There was once an elaborate basketry project of trails woven into the foothills of Boulder, Colorado. Some were built by local kids, some by pro racers and some by California insurgents: Gold Hill, Express-O, Santa Cruz, Angry Ranger and Red Shack. If you’re really cool, you might’ve heard about these trails, and if you’re a badass, you’ve actually ridden them. Nowadays, they’re closed, but no “pro trail builder” has ever come close to crafting that level of cool. And none ever will.
“Ohh! This is going to be sick! OK, it wasn’t as sick as I thought; let’s dig it out.”
Those trails were built out of heart and soul, with one unwavering purpose in mind: shredding. Nobody was getting paid to build, so there weren’t any deadlines, design restrictions or anyone to say if something was too steep or too rowdy. If it was fun, it lived; if it was lame, it died. The Rule of Rad governed erosion standards, berms, jumps, rocks and drops. Besides my own contribution (which was insignificant in a trail network the size of Connecticut), I have no idea who built what; land ownership was hearsay at best, and at worst, building trails was highly illegal.
On two separate occasions I was sternly asked to leave by individuals holding what you might call “friendly firearms,” i.e., they weren’t pointed directly at me yet. No one took credit for building or snapped any photos, and nothing out there ended up in a builder’s online portfolio.
Now see here: I, myself, own land and I respect private property. I’m not advocating illegal building, nor altering your current public trail system; I’m simply here to remind you of the Rule of Rad. If you’ve ever ridden something that made you giggle or grin, or if you’ve thrown a post-shred high-five, then you know what good singletrack looks like.

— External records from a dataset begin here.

DFT results

Within PET-OMAD-S (machine-learned potential), tetragonal PTO [P4mm] (remark: doubtful: it relaxed to a cell whose proportions differ from the given one's by over 8%; without LO-TO splitting) is found to have a highest-frequency Γ mode without LO–TO splitting of 640 1/cm. Measurements on it find a highest zone-centre phonon of 626.8 cm⁻¹ (tetragonal perovskite, ceramic, 300 K, unpolarised Raman).
CoPd3Fe2 [Amm2] was studied in EAM (force field) (remark: without LO-TO splitting), where its highest-frequency Γ mode without LO–TO splitting equals 238 1/cm.
Within CHGNet 0.3.0 (machine-learned potential), hcp cadmium ((10-10)-plane biaxial strain: -3%) (remark: without LO-TO splitting) is found to have a highest-frequency Γ mode without LO–TO splitting of 52 1/cm.
pyrite-type gold diantimonide was studied in DFT-r2SCAN (remark: without LO-TO splitting), where its highest-frequency Γ mode without LO–TO splitting equals 164 1/cm.
Within PET-MAD-S 1.6 (machine-learned potential), Ta2CSi [Pmmn] (remark: without LO-TO splitting) is found to have a highest-frequency Γ mode without LO–TO splitting of 719 1/cm.
beta-Si3N4 [P63/m] (started as P63/m) was studied in DFT-PBE (remark: without LO-TO splitting), where its highest-frequency Γ mode without LO–TO splitting equals 1029 1/cm. Experimentally, Si3N4 (P63/m) has a highest zone-centre phonon of 1047 cm⁻¹ (Raman).
SnCSi [C2/m] was studied in DFT (LDA) (remark: without LO-TO splitting), where its highest-frequency Γ mode without LO–TO splitting equals 1005 1/cm.
Hg6PAs [P-6m2] was studied in PET-OMAD-S (machine-learned potential) (remark: without LO-TO splitting), where its highest-frequency Γ mode without LO–TO splitting equals 143 1/cm.
Within vdW-DF-cx, InHf [Pm-3m] (remark: without LO-TO splitting) is found to have a highest-frequency Γ mode without LO–TO splitting of 150 1/cm.
Within MACE-MPA-0 (machine-learned potential), Os4RuPd [Cmme] (remark: without LO-TO splitting) is found to have a highest-frequency Γ mode without LO–TO splitting of 185 1/cm.
Within DFT-PBEsol, RuZrN2 [R-3m] ([0001]–[1-100] shear strain: +3.6%) (remark: without LO-TO splitting) is found to have a highest-frequency Γ mode without LO–TO splitting of 643 1/cm.
HgSiNP [P3m1] (uniaxial [11-20] strain of +1.5%, laterally clamped) was studied in PET-OMat-S (machine-learned potential) (remark: without LO-TO splitting), where its highest-frequency Γ mode without LO–TO splitting equals 920 1/cm.
Within MACE-MPA-0 (machine-learned potential), ScLaSi2O7 [C2] (remark: without LO-TO splitting) is found to have a highest-frequency Γ mode without LO–TO splitting of 940 1/cm.
Within DFT (LDA), an atomically thin sheet of molybdenum diselenide (remark: without LO-TO splitting) is found to have a highest-frequency Γ mode without LO–TO splitting of 361 1/cm.
tungsten disulfide [P6_3/mmc] was studied in PET-OMat-S+D3(BJ) (machine-learned potential) (remark: without LO-TO splitting), where its highest-frequency Γ mode without LO–TO splitting equals 436 1/cm. As measured, it has a highest zone-centre phonon of 438 cm⁻¹ (at 300 K, by infrared reflectance, on a pressed pellet).
Within PET-OMat-S (machine-learned potential), Ga2MgNaGe2 [P3m1] (remark: without LO-TO splitting) is found to have a highest-frequency Γ mode without LO–TO splitting of 192 1/cm.
defect chalcopyrite zinc indium selenide ((001) in-plane biaxial strain of +2%, no out-of-plane cell relaxation) was studied in DFT-PBE (remark: without LO-TO splitting), where its highest-frequency Γ mode without LO–TO splitting equals 192 1/cm.
An atomically thin sheet of W2SeTe3 (+3% in-plane uniaxial strain perpendicular to the shortest lattice vector, other dimensions fixed) was studied in DFT-PBE (remark: without LO-TO splitting), where its highest-frequency Γ mode without LO–TO splitting equals 257 1/cm.
Within DFT-PBEsol, Mg3HgF8 [C2/m] (remark: without LO-TO splitting) is found to have a highest-frequency Γ mode without LO–TO splitting of 494 1/cm.
An atomically thin sheet of indium monotelluride was studied in RPBE (remark: without LO-TO splitting), where its highest-frequency Γ mode without LO–TO splitting equals 188 1/cm.
Within DFT-PBEsol, an atomically thin sheet of GaIn3Se3S (ε_biax = -0.75% in plane) (remark: without LO-TO splitting) is found to have a highest-frequency Γ mode without LO–TO splitting of 302 1/cm.
NiW [P4/mmm] was studied in DFT-PBEsol (remark: without LO-TO splitting), where its highest-frequency Γ mode without LO–TO splitting equals 226 1/cm.
cubic Laves phase SrPd2 [Fd-3m] was studied in PET-MAD-S 1.6 (machine-learned potential) (remark: without LO-TO splitting), where its highest-frequency Γ mode without LO–TO splitting equals 216 1/cm.
Within PBEsol+D3(BJ)-ATM, zinc-blende indium arsenide (remark: without LO-TO splitting) is found to have a highest-frequency Γ mode without LO–TO splitting of 216 1/cm. In experiments on InAs (F-43m), the highest zone-centre phonon is 215 cm⁻¹ (polycrystal, far-infrared reflectivity).
defect chalcopyrite zinc aluminum selenide was studied in DFT-PBE (remark: without LO-TO splitting), where its highest-frequency Γ mode without LO–TO splitting equals 361 1/cm.
Within GFN1-xTB (tight binding), AsGa3N4 [P3m1] (remark: without LO-TO splitting) is found to have a highest-frequency Γ mode without LO–TO splitting of 544 1/cm.
TiTaSi2 [R-3m] was studied in PET-OMat-S (machine-learned potential) (remark: without LO-TO splitting), where its highest-frequency Γ mode without LO–TO splitting equals 376 1/cm.
Within MACE-MPA-0 (machine-learned potential), Ta2S5 [I4/mmm] (remark: without LO-TO splitting) is found to have a highest-frequency Γ mode without LO–TO splitting of 501 1/cm.
Within EAM (force field), Al11W2Ti3 [P4mm] (remark: without LO-TO splitting) is found to have a highest-frequency Γ mode without LO–TO splitting of 290 1/cm.
Within rev-vdW-DF2, SnNbS4 [P-6m2] (remark: without LO-TO splitting) is found to have a highest-frequency Γ mode without LO–TO splitting of 359 1/cm.
scandium dihydride [Fm-3m] (cell parameters taken from LuH2) was studied in SevenNet-l3i5 (machine-learned potential) (remark: without LO-TO splitting), where its highest-frequency Γ mode without LO–TO splitting equals 1124 1/cm.
Within PET-MAD-S 1.6 (machine-learned potential), zinc silicon nitride [R3m] (remark: without LO-TO splitting) is found to have a highest-frequency Γ mode without LO–TO splitting of 1014 1/cm.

Sure there are folks with years of building experience on you, and some are better at digging than others, but I’ve met plenty of angry “pro trail builders” with sticks up their seat tubes and nary one chain link of building ability. It’s pretty cool that governments want to spend my tax money on making mountain bike trails, and that people are getting paid to do what we used to whore out for free. But don’t think for one pop-a-wheelie that you don’t know the difference between fun and geriatric.
So don’t sit stoker and watch commercial building companies pave a mindless flat track through your ’hood. Grab a shovel and go get some grit under your gnarly nails.